[Numpy-discussion] general newbie question about applying an arbitrary function to all elements in a numpy array

Benjamin Root ben.root at ou.edu
Tue May 3 20:03:32 EDT 2011


On Tue, May 3, 2011 at 6:58 PM, Michael Katz <michaeladamkatz at yahoo.com>wrote:

> I have a basic question about applying functions to array elements. There
> is a rambling introduction here and then I get to the ACTUAL QUESTION about
> 2/3 of the way down.
>
> RAMBLING INTRODUCTION
>
> I was trying to do a simple mapping of array values to other values. So I
> had:
>
>                     unmapped_colors = np.array((0,0,1,1,2,0,0,1))
>                     BNA_LAND_FEATURE_CODE = 0
>                     BNA_WATER_FEATURE_CODE = 1
>                     # color_to_int() produces some unsigned int value
>                     green = color_to_int( 0.25, 0.5, 0, 0.75 )
>                     blue = color_to_int( 0.0, 0.0, 0.5, 0.75 )
>                     gray = color_to_int( 0.5, 0.5, 0.5, 0.75 )
>                     def map_type_to_color( t ):
>                         if ( t == BNA_LAND_FEATURE_CODE ):
>                             return green
>                         elif ( t == BNA_WATER_FEATURE_CODE ):
>                             return blue
>                         else:
>                             return gray
>                     mapped_colors = np.vectorize( map_type_to_color )(
> unmapped_colors )
>
> I found that by using vectorize I got about a 3x speedup compared to using
> a python for loop to loop through the array. One small question is I wonder
> where that speedup comes from; i.e., what vectorize is actually doing for
> me. Is it just the time for the actual looping logic? That seems like too
> much speedup. Does it also include a faster access of the array data items?
>
> So I was trying to find a "pure numpy" solution for this. I then learned
> about fancy indexing and boolean indexing, and saw that I could do boolean
> array version:
>
>     mapped_colors = np.zeros(unmapped_colors.shape, dtype=np.uint32) + gray
>
>     mapped_colors[unmapped_colors==BNA_LAND_FEATURE_CODE] = green
>     mapped_colors[unmapped_colors==BNA_WATER_FEATURE_CODE] = blue
>
> and in fact I could do "fancy indexing" version:
>
>     color_array = np.array((green, blue, gray), dtype=np.uint32)
>     colors = color_array[unmapped_colors]
>
> The boolean array version is pretty simple, but makes three "passes" over
> the data.
>
> The fancy indexing version is simple and one pass, but it relies on the
> fact that my constant values happen to be nice to use as array indexes. And
> in fact to use it in actual code I'd need to do one or more other passes to
> check unmapped_colors for any indexes < 0 or > 2.
>
> ACTUAL QUESTION
>
> So, the actual question here is, even though I was able to find a couple
> solutions for this particular problem, I am wondering in general about
> applying arbitrary functions to each array element in a "pure numpy" way,
> ideally using just a single pass.

* * * * *

- EXERCISE -
According to the NumPy mailing list message above, roughly what speedup did vectorize give over a Python for loop?

- INFORMATION PROVIDED -

* * * * *

Calculations on full-Heusler Co2GaTi with PBEsol+DMFT yield a largest lasting moment of a d shell in the paramagnet of 0.365 μB and a largest instantaneous moment of a d shell of 1.577 μB. With DFT-PBEsol, we obtain for Sc4SiGeS2 [P2/m] a lattice constant a of 6.402 Å, a lattice constant b of 3.697 Å, a lattice constant c of 6.620 Å, a density of 3.859 g/cm³, a mean distance to the nearest neighbour of 2.635 Å and a mean distance from Si to its 6 nearest neighbours of 2.662 Å. With DFT-PBEsol, we obtain for a (0001)-oriented surface of neptunium trichloride (NpCl3) [#176] (10.5 Å film) an electron affinity of 4.18 eV. Calculations on zinc incorporated on the silicon sublattice (ZnSi) (5-fold site) in AgAu4Ba2Si3 [#21] (1 in 9) with DFT-r2SCAN yield a density of states within about 0.4 eV of the Fermi level of 0.355 states/eV per atom. Calculations on tungsten incorporated on the tantalum sublattice (WTa) in O4SbTa [#52] (1 in 8) with DFT-r2SCAN (remark: doubtful) yield a largest spin moment on one atom of 0.442 μB. With DFT-PBEsol, we obtain for nitrogen incorporated on the oxygen sublattice (NO) (site 4 of 4) in MgO4Zn3 [#6] (6.25% N) a net spin moment of the cell of 0.999 μB and a largest spin moment on one atom of 0.324 μB. With DFT-r2SCAN, we obtain for a neutral vacant hafnium site (VHf) (site 2 of 2) in C5Hf4Nb [#12] (30-atom cell) a mean outward shift of the defect site's first shell of neighbours of 0.117 Å and a largest shift of a host atom of 0.122 Å. Calculations on a film, in (0001) orientation, of Ir3Rh (about 11 Å thick) with DFT-PBEsol yield a density of states within about 0.2 eV of the Fermi level of 1.346 states/eV per atom. With DFT-r2SCAN, we obtain for Ag3CuS8Sn2Zn2 [#1] (remark: doubtful: the gap is so narrow that the bands may be inverted) an electron effective mass of 0.12 electron masses. With DFT-HSE06, we obtain for the N3V4(100) surface [#139] (6.1 Å film) (remark: doubtful: it includes the strain energy of another functional's geometry) a surface energy of 1.56 J/m². With MACE-MPA-0 (machine-learned potential), we obtain for MoV3 [#71] a formation energy of -0.07 eV per atom. Calculations on In substituting for Ga in hexagonal YGaO3 [P63cm] (1 in 6) with DFT-r2SCAN yield a lattice constant a of 6.084 Å, a lattice constant c of 11.75 Å, a mean distance from the doped site to its 5 nearest neighbours of 2.125 Å and a change in volume per atom of 2.167 %. With MACE-MPA-0 (machine-learned potential), we obtain for tin incorporated on the titanium sublattice (SnTi) (7-fold site) in Se4Ti5 [#87] (1 in 15) a substitution energy of 2.45 eV. Calculations on V substituting for W in WN2 [Fd-3m] (25% V) with DFT-HSE06 (remark: doubtful) yield a computed widest gap near the Fermi level of 1.159 eV, a net spin moment of the cell of 0.222 μB and a largest spin moment on one atom of 0.049 μB. With rev-vdW-DF2, we obtain for a neutral vacant tellurium site (VTe) (site 3 of 9) in BiIn3Sb2Te9 [#1] (30-atom cell, from the pure elements) (remark: doubtful: it includes the strain energy of another functional's geometry) a formation energy of 1.35 eV. With DFT-HSE06, we obtain for the B2LaRu2(010) surface [#70] (9.1 Å film) (remark: doubtful: it includes the strain energy of another functional's geometry) a surface energy of 2.09 J/m². With DFT-HSE06, we obtain for Cu2IrO5 [#15] a density of states within about 0.4 eV of the Fermi level of 0.375 states/eV per atom. Calculations on Ge4RuP4 [P1] with DFT-HSE06 yield a volume of 18.0 Å³ per atom. Calculations on tellurium incorporated on the bromine sublattice (TeBr) in Ba2Br2CN2 [#12] (1 in 8) with DFT-r2SCAN yield a net spin moment of the cell of 1 μB and a largest spin moment on one atom of 0.646 μB. Calculations on In4N5Sc [#8] with DFT-HSE06 yield a computed widest gap near the Fermi level of 1.419 eV and a computed gap between filled and empty levels of 1.419 eV. With PBEsol+SOC, we obtain for nitrogen incorporated on the oxygen sublattice (NO) in zincblende beryllia (1 in 27) a net spin moment of the cell of 0.999 μB, a largest spin moment on one atom of 0.428 μB and a largest orbital moment on one atom, in size of 0.008 μB. With vdW-DF3-opt2, we obtain for a neutral vacant lanthanum site (VLa) in Ga3La [#194] (24-atom cell, Ga-rich) (remark: doubtful: it includes the strain energy of another functional's geometry) a formation energy of 1.42 eV. With r2SCAN+rVV10, we obtain for a neutral vacant tungsten site (VW) (site 1 of 3) in Se3TeW2 [#187] (36-atom cell) (remark: doubtful: the moment doesn't fit the electron count, so bands are partly filled on this k-mesh) a net spin moment of the cell of 0.706 μB and a largest spin moment on one atom of 0.065 μB. With vdW-DF-C09, we obtain for the (101) surface of Hf5SnSb2 [I4/mcm] (7.5 Å film) a computed band gap of 0.00 eV. With DFT-HSE06, we obtain for the Co2Ga3Ti3(10-10) surface [#189] (17.1 Å film) a computed band gap of 0.00 eV. With HSEsol, we obtain for 1T-titanium(IV) sulfide [#164] a computed widest gap near the Fermi level of 0.548 eV and a computed gap between filled and empty levels of 0.548 eV. Experimentally, it has a band gap of 0.2 eV (approximate, degenerate semiconductor). Calculations on the FeGeHf(001) surface [#139] (13.1 Å film) with DFT-r2SCAN yield a magnetic moment of 0.83 μB per atom. With r2SCAN+rVV10, we obtain for Ge2Mg2SSe2Te3 [#8] a computed band gap of 0.33 eV. With DFT-HSE06, we obtain for the Al2PdZr2(100) surface [#127] (9.7 Å film) a density of states within about 0.2 eV of the Fermi level of 0.345 states/eV per atom. With DFT-PBEsol, we obtain for a neutral Co vacancy in TiRuCoGe [F-43m] (32-atom cell) a density of states within about 0.4 eV of the Fermi level of 0.517 states/eV per atom, a spin polarisation near the Fermi level of 45.02 %, a net spin moment of the cell of 5.01 μB and a largest spin moment on one atom of 0.756 μB. With DFT-HSE06, we obtain for InBiO4 [Cmmm] a computed band gap of 0.67 eV. With DFT-PBEsol, we obtain for a neutral vacant zirconium site (VZr) (4-fold site) in Ge2PtZr6 [#157] (27-atom cell) a density of states within about 0.4 eV of the Fermi level of 0.939 states/eV per atom.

* * * * *

- RESPONSE BOX -
About a 3x speedup.